An all to easy to walk past without noticing is a narrow subterranean passage that runs underneath the posh houses next to Green Park giving access to the quiet streets behind.
This area was initially laid out as private gardens for nearby Cleveland House, and Green Park wrapped around the top of the area.
However, the top section was sold off for housing, and by the 1740s, the layout of roads as we would recognise them today was completed
The alley was created when a row of grand houses were built next to Green Park, with a small gap left between numbers 23 (now 21/22) and 24 (now 23). The entire line of houses here were badly damaged during WW2, and later pulled down, leaving only number 23 standing – and if you look up at the buildings, it’s pretty obvious which is the old and which are the modern replacements.
When the replacement buildings were erected, the alley shifted slightly southwards.
The large block of flats, Castlemaine House, that’s there today was two buildings, with the alley between them — you can just about see the gap between the two leftmost buildings in this 1934 photo.
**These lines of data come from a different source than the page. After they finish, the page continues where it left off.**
Relaxed structures: amorphous Ta60Pb40 oxide

A learned potential made each cell by melting and quenching, and DFT then relaxed it at 0 K.

A cell of the glass, with its volume free (O64Pb14Ta20), relaxed in r2SCAN+rVV10:
98
Lattice="11.6178 0 0 0 11.6178 0 0 0 11.6178" pbc="T T T"
O 10.115 2.455 0.246
O 1.583 6.761 0.343
Pb 6.437 8.217 0.355
O 11.581 11.413 0.429
O 11.058 7.994 0.495
Pb 5.343 4.381 0.715
O 8.595 7.472 0.957
O 3.072 4.484 1.181
O 0.388 4.774 1.22
O 8.28 4.272 1.306
Ta 1.519 11.439 1.421
Pb 9.989 9.796 1.544
O 7.443 9.96 1.638
O 2.005 9.679 1.682
O 7.904 0.976 1.751
O 2.745 1.314 1.946
O 6.37 6.439 1.884
Ta 0.157 6.71 1.893
O 5.256 0.258 2.036
Ta 8.264 5.954 2.124
O 10.163 5.956 2.54
Pb 9.356 2.462 2.677
Ta 6.91 11.251 2.834
O 0.635 0.175 3.096
Pb 2.085 4.18 3.136
O 1.599 6.425 3.074
O 11.392 8.279 3.136
Ta 4.024 1.024 3.328
O 4.601 2.842 3.62
O 7.373 2.943 3.716
Pb 1.935 8.638 3.918
O 6.083 9.776 3.923
O 8.009 5.991 4.019
O 3.577 10.857 4.021
O 8.303 11.509 4.273
O 5.742 0.728 4.533
Pb 5.554 6.902 4.506
O 2.524 1.434 4.806
O 3.539 5.272 4.826
Ta 0.75 0.524 5.004
Ta 6.08 2.917 4.966
O 10.942 1.629 5.234
O 0.555 10.303 5.417
Ta 4.892 10.277 5.369
Pb 10.305 8.486 5.494
O 6.323 4.676 5.619
O 4.201 8.651 5.77
O 8.989 3.776 5.941
Ta 8.336 5.491 5.903
Ta 7.725 0.246 6.049
O 9.964 6.331 6.19
O 7.226 7.354 6.159
O 4.369 2.946 6.386
O 7.001 1.94 6.452
Ta 3.168 4.667 6.511
O 6.521 10.55 6.523
O 4.01 11.551 6.626
O 1.951 3.193 6.843
O 1.504 5.625 6.825
Ta 3.042 1.543 6.907
O 1.311 0.688 6.96
Pb 10.912 3.306 6.989
O 0.373 8.065 6.984
O 9.085 11.521 7.239
Pb 1.572 9.916 7.551
O 4.261 5.493 7.79
O 7.761 5.6 7.87
O 8.476 9.051 8.023
Ta 7.302 7.535 8.078
Ta 0.806 6.629 8.271
O 5.545 7.843 8.528
Pb 6.308 3.929 8.602
O 3.329 1.593 8.83
O 11.284 10.508 8.773
O 2.385 7.381 8.869
Ta 9.477 10.439 8.976
O 9.877 3.291 9.247
O 10.889 7.403 9.288
O 0.775 5.227 9.645
Ta 4.307 6.583 9.574
O 9.034 0.375 9.931
O 7.962 7.306 9.922
Pb 11.214 1.303 10.187
O 5.821 5.622 10.202
O 3.308 5.141 10.329
O 7.419 3.091 10.617
O 9.351 9.424 10.64
Ta 3.131 1.71 10.693
Ta 9.698 7.435 10.737
Ta 9.189 3.734 10.905
O 4.059 7.841 10.935
O 1.701 2.857 11.035
Pb 1.96 8.75 11.015
O 9.781 5.546 11.051
Pb 7.032 0.884 11.238
O 2.6 0.024 11.291
O 4.77 2.228 11.279
Ta 1.693 4.89 11.397

A cell of the glass, with its volume free (O63Pb13Ta20), relaxed in r2SCAN+rVV10:
96
Lattice="11.7024 0 0 0 11.7024 0 0 0 11.7024" pbc="T T T"
Pb 0.277 11.057 0.006
O 10.22 9.044 0.187
O 5.512 10.609 0.289
Ta 8.664 0.972 0.443
O 1.23 4.681 0.534
O 6.789 5.062 0.588
O 8.543 7.343 0.588
O 2.664 10.692 0.617
O 7.892 2.753 0.708
O 3.83 5.804 0.658
O 8.008 10.907 0.719
Pb 11.4 6.436 0.807
Pb 5.859 7.213 1.09
O 9.927 4.728 1.373
Ta 8.176 4.451 1.782
Pb 2.666 1.32 1.867
Ta 9.145 8.592 1.993
O 0.598 0.061 2.231
O 9.467 1.146 2.186
O 10.01 10.223 2.575
Pb 6.204 10.733 2.592
O 7.459 8.869 2.762
O 4.607 9.21 2.812
Pb 3.046 5.351 2.928
O 7.661 5.861 2.959
O 10.134 7.495 3.048
Ta 10.721 0.096 3.26
O 1.856 3.238 3.256
O 8.293 3.342 3.418
O 5.242 6.657 3.448
O 4.572 3.709 3.715
O 11.349 1.978 3.914
O 2.725 7.589 4.422
Ta 4.409 8.256 4.428
O 2.342 0.758 4.454
Ta 9.638 2.731 4.549
Pb 1.821 10.185 4.565
O 9.25 0.765 4.748
Ta 6.832 6.217 4.67
Ta 1.474 2.322 4.817
O 10.748 4.261 4.998
O 11.273 11.034 4.953
O 8.352 6.803 5.446
Ta 4.855 3.524 5.504
O 6.516 4.593 5.548
Pb 10.376 7.541 5.459
O 4.266 9.871 5.474
O 5.675 7.414 5.77
O 2.868 3.224 5.911
O 9.128 9.47 5.866
O 5.601 1.921 6.039
Ta 9.598 11.151 6.264
O 0.341 2.373 6.444
O 9.209 2.881 6.393
O 1.962 10.883 6.775
O 4.327 4.872 6.917
Ta 11.069 3.981 6.952
O 8.096 0.116 7.147
Pb 4.391 11.386 7.12
O 1.091 4.808 7.27
O 10.152 5.713 7.26
Pb 7.438 2.111 7.673
O 10.881 11.101 7.689
Ta 2.767 4.123 7.921
O 3.279 7.635 7.933
Pb 5.341 6.682 8.014
Ta 0.948 10.82 8.293
O 3.383 2.396 8.372
O 10.369 3.649 8.709
O 0.661 8.948 8.81
Ta 9.44 5.456 9.059
O 9.022 7.367 9.122
O 1.224 0.739 9.228
O 7.769 4.724 9.33
O 3.67 5.17 9.299
O 5.496 10.579 9.339
Ta 2.367 8.17 9.406
O 2.64 10.238 9.376
O 1.612 3.706 9.645
O 8.666 10.191 9.816
Ta 2.542 1.936 10.165
O 1.742 6.689 10.414
O 3.866 0.662 10.507
Ta 6.922 10.711 10.524
O 7.35 0.901 10.572
O 10.501 5.615 10.569
Ta 8.84 8.462 10.627
O 3.783 8.501 10.709
Pb 6.256 3.522 10.763
O 6.971 8.703 10.858
Ta 3.876 10.444 10.981
Pb 11.263 3.275 11.111
Ta 2.702 5.042 11.108
O 10.218 0.899 11.208
O 3.549 3.242 11.281
O 1.372 1.611 11.685

A cell of the glass, with its volume free (O63Pb13Ta20), relaxed in r2SCAN+rVV10:
96
Lattice="11.5663 0 0 0 11.5663 0 0 0 11.5663" pbc="T T T"
Pb 9.266 1.839 0.007
O 4.453 9.841 0.042
O 9.478 4.376 0.09
O 5.196 4.254 0.165
O 9.768 7.033 0.306
Ta 9.137 8.972 0.483
O 1.613 10.776 0.459
O 5.3 0.979 0.734
O 11.366 1.229 0.7
O 9.594 10.813 0.676
Ta 4.339 2.503 0.759
O 0.708 5.768 0.852
O 2.496 2.067 0.986
O 7.274 6.308 1.235
O 11.232 8.895 1.184
Ta 11.479 10.967 1.285
Ta 8.913 5.465 1.475
Pb 6.259 8.262 1.82
O 8.68 1.408 2.139
Pb 2.249 5.092 2.311
O 8.68 8.641 2.296
O 8.016 4.03 2.38
O 4.519 3.06 2.529
O 2.109 7.521 2.69
O 10.127 5.925 2.917
Pb 2.52 0.779 2.976
Pb 5.905 4.79 2.987
O 0.247 11.069 3.066
O 10.549 3.223 3.355
Pb 10.602 8.162 3.539
Ta 8.78 2.512 3.562
O 1.982 2.676 3.993
O 6.744 2.589 4.082
O 1.003 5.421 4.12
O 6.293 9.55 4.141
O 3.703 9.4 4.248
O 7.67 7.025 4.33
Ta 2.776 7.742 4.347
Ta 10.861 4.774 4.525
O 3.869 6.211 4.618
O 4.41 0.643 4.741
O 8.788 4.211 4.849
O 9.013 1.223 4.985
O 8.839 9.848 5.286
Ta 4.979 10.458 5.307
Ta 7.474 8.58 5.382
Ta 5.67 2.052 5.45
O 1.41 8.197 5.535
O 10.116 6.173 5.631
O 4.202 3.333 5.656
Ta 2.024 3.245 5.753
O 6.183 5.348 5.83
O 0.096 3.646 5.935
Ta 8.149 5.717 5.898
O 6.551 0.211 5.963
Pb 1.237 10.499 6.116
Ta 8.687 11.536 6.392
Ta 4.365 5.463 6.51
O 2.494 4.948 6.607
O 6.004 9.154 6.562
O 8.026 7.432 6.833
O 3.754 10.356 6.76
O 10.576 11.398 6.805
O 2 1.793 6.867
O 6.553 2.778 6.902
O 4.135 7.238 7.075
O 8.344 4.679 7.45
O 8.6 1.415 7.69
Pb 11.034 2.013 7.85
O 0.327 9.372 7.936
Pb 1.48 7.313 8.007
O 8.585 10.323 7.999
Pb 4.074 0.798 8.263
O 4.627 4.776 8.329
Ta 4.934 8.763 8.265
Ta 7.831 3.062 8.407
Ta 10.355 10.202 8.722
O 5.307 10.535 8.966
O 3.15 8.783 9.116
O 9.542 3.261 9.224
O 5.918 7.734 9.272
O 6.356 2.253 9.471
O 10.845 0.195 9.551
Pb 9.265 5.723 9.646
O 7.127 4.544 9.657
O 2.634 11.493 9.744
O 0.066 6.617 9.785
Ta 5.346 3.908 9.862
O 10.083 9.051 10.199
O 3.908 2.623 10.263
Pb 1.383 1.732 10.638
Ta 2.857 9.84 10.764
Pb 6.442 11.131 10.813
O 1.828 8.263 11.252
Ta 0.244 7.264 11.52
O 7.352 9.064 11.53

A cell of the glass, with its volume free (O63Pb13Ta20), relaxed in r2SCAN+rVV10:
96
Lattice="11.3741 0 0 0 11.3741 0 0 0 11.3741" pbc="T T T"
O 9.635 1.818 0.188
Ta 2.707 9.575 0.433
Pb 10.371 9.186 0.698
O 0.865 1.995 0.915
O 1.134 10.509 0.929
Ta 10.863 5.774 1.003
Pb 6.513 9.41 0.979
O 6.952 1.511 1.105
O 4.065 5.225 1.164
O 4.055 10.577 1.201
O 2.724 8 1.299
Ta 5.921 5.851 1.391
O 4.034 2.281 1.485
O 1.134 5.405 1.684
O 6.353 4.08 2.147
O 9.759 7.028 2.112
O 7.007 7.289 2.056
Ta 0.841 0.74 2.289
Pb 8.94 1.871 2.312
Ta 5.656 2.274 2.291
O 9.889 4.259 2.279
O 8.21 9.576 2.548
O 10.539 11.366 2.557
Pb 2.782 4.543 2.937
O 2.489 0.184 3.048
O 5.689 0.354 3.087
O 5 8.953 3.138
O 5.137 6.184 3.389
Ta 8.404 7.897 3.4
Ta 4.174 10.667 3.386
O 0.537 2.096 3.691
Pb 0.725 8.045 3.728
Ta 9.578 4.707 4.058
O 5.413 2.633 4.197
O 8.279 6.024 4.24
O 2.605 6.542 4.174
Ta 4.173 7.553 4.288
O 11.173 5.914 4.37
O 9.879 8.489 4.433
O 2.94 9.253 4.489
O 8.294 3.405 4.567
O 0.6 10.37 4.785
Pb 9.711 10.685 4.787
Pb 6.306 4.587 5.018
O 7.192 8.264 4.961
O 4.123 11.264 5.213
Ta 0.603 2.445 5.579
O 10.629 3.899 5.573
Pb 6.142 1.031 5.714
O 2.052 1.163 5.731
Ta 2.147 10.661 5.806
O 1.668 4.099 6.042
O 4.836 7.452 6.014
O 0.88 7.618 6.133
O 10.559 1.333 6.235
Ta 0.421 5.797 6.236
Ta 6.603 8.202 6.748
O 5.723 9.958 7.037
O 6.28 2.916 7.176
O 10.337 5.848 7.32
O 3.002 9.726 7.322
O 8.229 9.04 7.421
O 0.72 10.743 7.385
Pb 8.899 4.005 7.534
O 0.908 2.352 7.636
O 7.026 6.604 7.657
O 3.742 3.349 7.999
O 1.588 5.676 7.995
Ta 10.99 0.736 8.135
Ta 1.988 3.846 8.166
Pb 1.045 8.369 8.382
O 9.32 11.297 8.395
Ta 4.509 9.74 8.531
Ta 5.561 3.741 8.728
O 5.527 8.187 8.87
O 10.116 2.547 8.984
O 7.246 4.606 9.125
O 4.874 5.496 9.192
Ta 8.757 9.48 9.193
O 4.899 11.247 9.47
O 10.512 9.181 9.627
Ta 6.578 6.487 9.718
O 0.437 0.876 9.848
O 1.581 3.448 9.964
O 7.968 7.846 9.963
O 3.048 9.205 9.986
O 5.35 2.641 10.192
Pb 7.686 1.381 10.27
O 7.986 10.486 10.605
Pb 3.487 1.499 10.727
Ta 11.115 2.59 10.664
Pb 3.038 6.303 10.919
O 10.641 4.426 11.037
O 5.321 7.113 11.258
O 0.016 7.219 11.341
O 7.161 5.516 11.353

A cell of the glass, with its volume free (O63Pb13Ta20), relaxed in r2SCAN+rVV10:
96
Lattice="11.5623 0 0 0 11.5623 0 0 0 11.5623" pbc="T T T"
O 7.797 5.015 0.091
Pb 1.362 10.425 0.106
Ta 6.239 9.676 0.218
Ta 0.078 3.221 0.611
O 7.872 8.822 0.632
O 1.598 1.998 0.743
Ta 7.591 6.791 0.674
O 3.107 7.004 0.733
O 10.287 4.703 0.813
O 6.617 11.335 0.909
O 10.915 10.855 1.034
O 10.36 1.968 1.239
O 4.879 9.055 1.382
Ta 1.912 5.645 1.485
O 3.438 4.012 1.587
O 5.931 6.356 1.919
Pb 10.342 8.677 1.87
Pb 5.982 3.915 2.225
O 0.511 6.638 2.176
O 8.659 6.828 2.187
Ta 4.322 7.339 2.205
O 0.819 3.925 2.312
Ta 2.465 2.607 2.376
O 2.103 10.352 2.375
Pb 10.511 0.53 3.041
O 3.698 1.337 3.037
O 3.105 6.135 3.062
Pb 6.446 11.138 3.185
O 1.116 1.353 3.397
O 7.601 1.434 3.435
O 8.34 9.779 3.384
Pb 9.83 5.404 3.494
O 7.792 4.212 3.718
O 4.302 8.224 3.918
Ta 2.337 11.393 3.863
O 2.517 3.587 4.157
O 5.205 4.288 4.368
Pb 1.241 7.615 4.373
O 9.941 2.58 4.545
O 10.577 8.529 4.629
Ta 8.136 2.643 4.732
Ta 8.659 8.635 4.85
O 3.88 10.658 4.814
O 8.556 6.699 5.027
O 1.073 10.64 4.967
O 6.612 8.459 5.147
Ta 3.986 3.205 5.281
Pb 0.508 3.203 5.424
O 5.415 1.847 5.525
Ta 4.906 9.198 5.476
O 2.752 1.47 5.74
O 0.319 5.681 5.706
Pb 6.646 5.95 5.898
O 7.822 1.426 6.361
O 7.969 3.942 6.413
O 8.807 9.693 6.358
O 5.916 10.649 6.497
O 1.238 7.983 6.663
Pb 11.21 9.885 6.658
O 3.663 4.038 6.848
O 4.058 8.33 6.882
Ta 5.964 0.882 7.013
O 0.477 1.085 7.215
Ta 2.426 0.773 7.455
Ta 0.308 6.035 7.551
O 2.378 10.458 7.743
O 10.571 7.409 7.836
O 4.309 0.942 7.909
O 0.228 4.074 7.891
Ta 8.199 2.858 7.959
O 6.886 8.109 8.091
Ta 2.363 8.516 8.128
O 9.78 1.938 8.196
O 2.037 6.377 8.329
Pb 7.815 10.129 8.346
O 6.687 1.922 8.573
O 5.157 5.955 8.725
O 2.061 2.077 8.845
Ta 0.089 2.191 8.818
Pb 3.352 4.611 9.114
O 8.525 4.215 9.216
Ta 5.484 7.681 9.248
O 0.827 8.824 9.177
O 3.67 8.293 9.494
O 9.573 9.458 9.63
O 11.013 5.945 9.694
Ta 10.687 7.994 9.846
O 5.867 9.798 9.97
O 11.518 0.81 10.071
O 10.836 3.344 10.329
Ta 9.6 5.012 10.646
O 9.113 6.953 10.852
O 6.097 7.399 11.024
Pb 9.592 0.332 11.168
O 1.358 4.718 11.483
O 11.526 8.381 11.472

When the modern block was built, the alley moved to the edge of the plot, and became a subterranean passage.
The architect of Castlemaine House is the brutalist architect, Denys Lasdun, who was also responsible amongst many buildings, for the National Theatre on the Southbank.
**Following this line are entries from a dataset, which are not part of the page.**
O 0.44 3.465 24.193
O 0.916 5.993 24.288
Si 8.853 8.674 24.366
O 3.848 9.874 24.364
Si 10.749 4.879 24.482
O 6.499 2.851 24.819
O 3.199 7.325 24.83
O 10.288 9.195 24.839
O 7.53 5.65 24.927
Si 2.026 6.36 25.407
Si 3.981 8.64 25.382
O 5.567 8.327 25.466
Si 1.211 1.27 25.665
Si 3.471 3.53 25.732
O 8.152 8.199 25.781
O 2.723 4.946 25.935
O 10.21 4.89 26.037
O 10.792 1.838 26.209
O 2.392 2.355 26.27
O 1.519 10.812 26.293
Si 6.367 2.923 26.43
Si 6.736 8.255 26.546
O 1.272 7.146 26.609
O 4.756 3.186 26.71

A periodic cell (Ga20In20O149SSi35Zn20), relaxed in r2SCAN:
245
Lattice="11 0 0 0 11 0 0 0 26.7144" pbc="T T T"
O 6.957 1.492 0.081
In 8.344 5.821 0.072
In 10.977 9.091 0.107
Zn 9.007 1.211 0.225
O 3.513 9.099 0.181
O 7.242 3.978 0.499
Zn 10.69 3.587 0.621
O 6.664 6.944 0.757
O 6.773 9.533 0.913
Zn 5.885 0.237 0.967
O 9.716 10.605 1.003
Ga 2.54 10.57 1.13
Zn 2.645 7.597 1.25
O 9.723 7.878 1.342
Zn 2.333 2.599 1.721
O 3.934 6.273 1.702
O 4.231 0.096 1.806
O 9.513 2.452 1.785
O 1.436 9.224 1.833
O 0.993 4.115 2.023
O 9.043 5.37 2.084
O 1.617 0.897 2.173
In 8.457 9.277 2.288
Zn 10.676 6.598 2.378
Zn 10.543 0.773 2.455
In 7.866 3.471 2.576
In 5.692 6.693 2.615
O 1.468 6.867 2.944
O 3.526 3.361 2.954
In 2.816 5.273 3.199
O 6.589 2.015 3.35
O 7.449 7.663 3.469
Ga 4.567 10.284 3.463
O 6.729 5.085 3.639
O 8.928 10.853 3.557
Ga 1.629 8.617 3.651
O 3.538 8.775 3.714
In 0.039 3.635 3.802
Ga 8.469 6.005 3.841
O 6.366 10.205 3.768
Zn 4.797 2.41 4.005
Zn 1.909 0.857 4.275
O 0.145 1.663 4.255
Ga 7.347 0.698 4.445
O 9.121 4.089 4.401
O 4.422 6.271 4.43
O 10.051 6.744 4.439
O 3.857 0.64 4.497
O 0.919 10.036 4.634
O 1.532 4.654 5.082
Zn 6.881 8.701 5.13
Zn 10.082 0.109 5.16
Ga 5.718 5.144 5.333
Ga 3.712 7.728 5.471
O 1.788 7.789 5.548
O 4.553 3.65 5.587
O 8.628 1.36 5.662
O 5.031 9.016 5.982
Ga 2.756 3.622 6.134
In 0.243 6.34 6.127
O 6.65 6.732 6.122
O 8.31 9.578 6.117
O 6.176 0.963 6.228
O 2.351 1.803 6.271
In 9.032 3.257 6.42
O 7.032 4.223 6.405
In 4.299 0.075 6.514
Ga 1.086 9.487 6.475
O 10.975 10.972 6.942
O 3.974 6.675 7.041
O 9.55 5.308 7.129
Zn 7.868 0.387 7.3
Zn 6.157 2.679 7.264
Ga 7.734 5.795 7.318
O 2.692 9.877 7.272
Ga 0.886 1.485 7.412
O 10.891 3.024 7.415
Zn 5.577 7.736 7.494
O 10.874 8.316 7.453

During the construction of the block of flats in the mid-1950s, an old Ice Well was discovered underneath the site, which would have stored winter ice, possibly from the Green Park reservoir in a cool basement for use in the summer months.
The alley is unnamed in most documents but shows up as Queen’s Passage in a couple of recent planning applications for Castlemaine House, so that’s the name I am using.
If approaching from Green Park, it’s a small gap in the fences along Queen’s Walk lined with high brick walls. Head down the slope and you pass through an exceptionally utilitarian space for posh St James.
Concrete walls, with evidence of graffiti in the past, and drain pipes above your head, this is very much a basic utility that’s to be used but not admired. No other passageway in this part of London is so basic in design, which is pretty much why we should all pay a visit to it.
You emerge up another slope into St James Place, and the rarified world of the super-rich.